How to open the processes drilldown for a Windows Server connection
- Direct your web browser to https://app.spotlightcloud.io. Sign in with your Quest account.
- Ensure the Monitoring tab is to the front.
- Select a Windows Server connection. Select the processes drilldown.
The processes grid shows information for each process running on the Windows Server. To view detailed information about a process, select that process in the grid.
The columns of the processes grid are:
Process name
The image name of the application itself. This can be used as a parameter in system programs, such as the TASKKILL.EXE command on Windows systems.
PID
The Process ID. This is individual for all currently running processes across the system. This can be used as a parameter in system programs, such as the TASKKILL.EXE command on Windows systems.
%CPU
The percentage of CPU time that the program is currently consuming. This is an instantaneous result.
Mem usage
The current size of the working set of the process.
VM size
The current memory allocated to this process that cannot be shared with other processes.
Elapsed time
How long it has been since the program was started.
Handles
The overall number of resources that the program currently has open.

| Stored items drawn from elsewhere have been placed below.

crystal; space group; system; functional; result
Al4C2SeS; I-4, tetragonal; chromium on the aluminum site; the study of a defect (r2SCAN, against HSE06's band edges); defect's formation energy in mid-gap, under the growth that favours it 1.37 eV
InGa2AlO6; C2/c, monoclinic; interstitial cobalt; the study of a defect (r2SCAN, against HSE06's band edges); "defect's formation energy in mid-gap, under the growth that favours it 1.33 eV; interstitial's formation energy in mid-gap, from its element 1.33 eV"
Sc3IrO6; R-3, rhombohedral; interstitial platinum; the study of a defect (r2SCAN, against HSE06's band edges); "defect's formation energy in mid-gap, under the growth that favours it 4.90 eV; interstitial's formation energy in mid-gap, from its element 4.90 eV; defect's formation energy in mid-gap on its cheapest site, under the growth that favours it 4.90 eV"
CuAu-ordered InGaP2; P-4m2, tetragonal; vanadium on the indium site; the study of a defect (r2SCAN, against HSE06's band edges); defect's formation energy in mid-gap, under the growth that favours it 1.35 eV
HgCdTeS; R3m, rhombohedral; interstitial nitrogen; the study of a defect (r2SCAN+rVV10, against HSE06's band edges); "defect's formation energy in mid-gap, under the growth that favours it 3.87 eV; interstitial's formation energy in mid-gap, from its element 2.84 eV"
HfTi3O8; P2/c, monoclinic; chromium on the titanium site; the study of a defect (r2SCAN, against HSE06's band edges); "defect's formation energy in mid-gap, under the growth that favours it 0.34 eV; defect's formation energy in mid-gap on its cheapest site, under the growth that favours it 0.25 eV"
MgZnSn2As4; I-4, tetragonal; titanium on the tin site; the study of a defect (r2SCAN+rVV10, against HSE06's band edges); "defect's formation energy in mid-gap, under the growth that favours it 1.33 eV; defect's formation energy in mid-gap on its cheapest site, under the growth that favours it 1.33 eV"
MgZn2Se3; Cc, monoclinic; indium on the zinc site; the study of a defect (r2SCAN, against HSE06's band edges, with one trapped carrier's self-interaction removed); defect's formation energy in mid-gap, under the growth that favours it -0.01 eV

A handle is a value used to uniquely identify a resource so that a program can access it.
Page faults
An instantaneous view of how many page faults are occurring for the program.
IO
The number of I/O accesses (such as hard disk reads and writes and memory reads and writes) being performed by the process.
User
The percentage of CPU time that the program is currently consuming in user mode. (User mode is a restricted processing mode designed for applications, environment subsystems, and integral subsystems).
Address space
The current size of the total address space of the process.
Note: A process is limited to 2GB of address space no matter how much free RAM may be available.
IO data
The rate at which the process is reading and writing megabytes in all its I/O operations.
IO other
The rate at which the process is issuing megabytes to I/O operations that do not involve data (control operations, for example).
IO read
The rate at which the process is reading megabytes from I/O operations.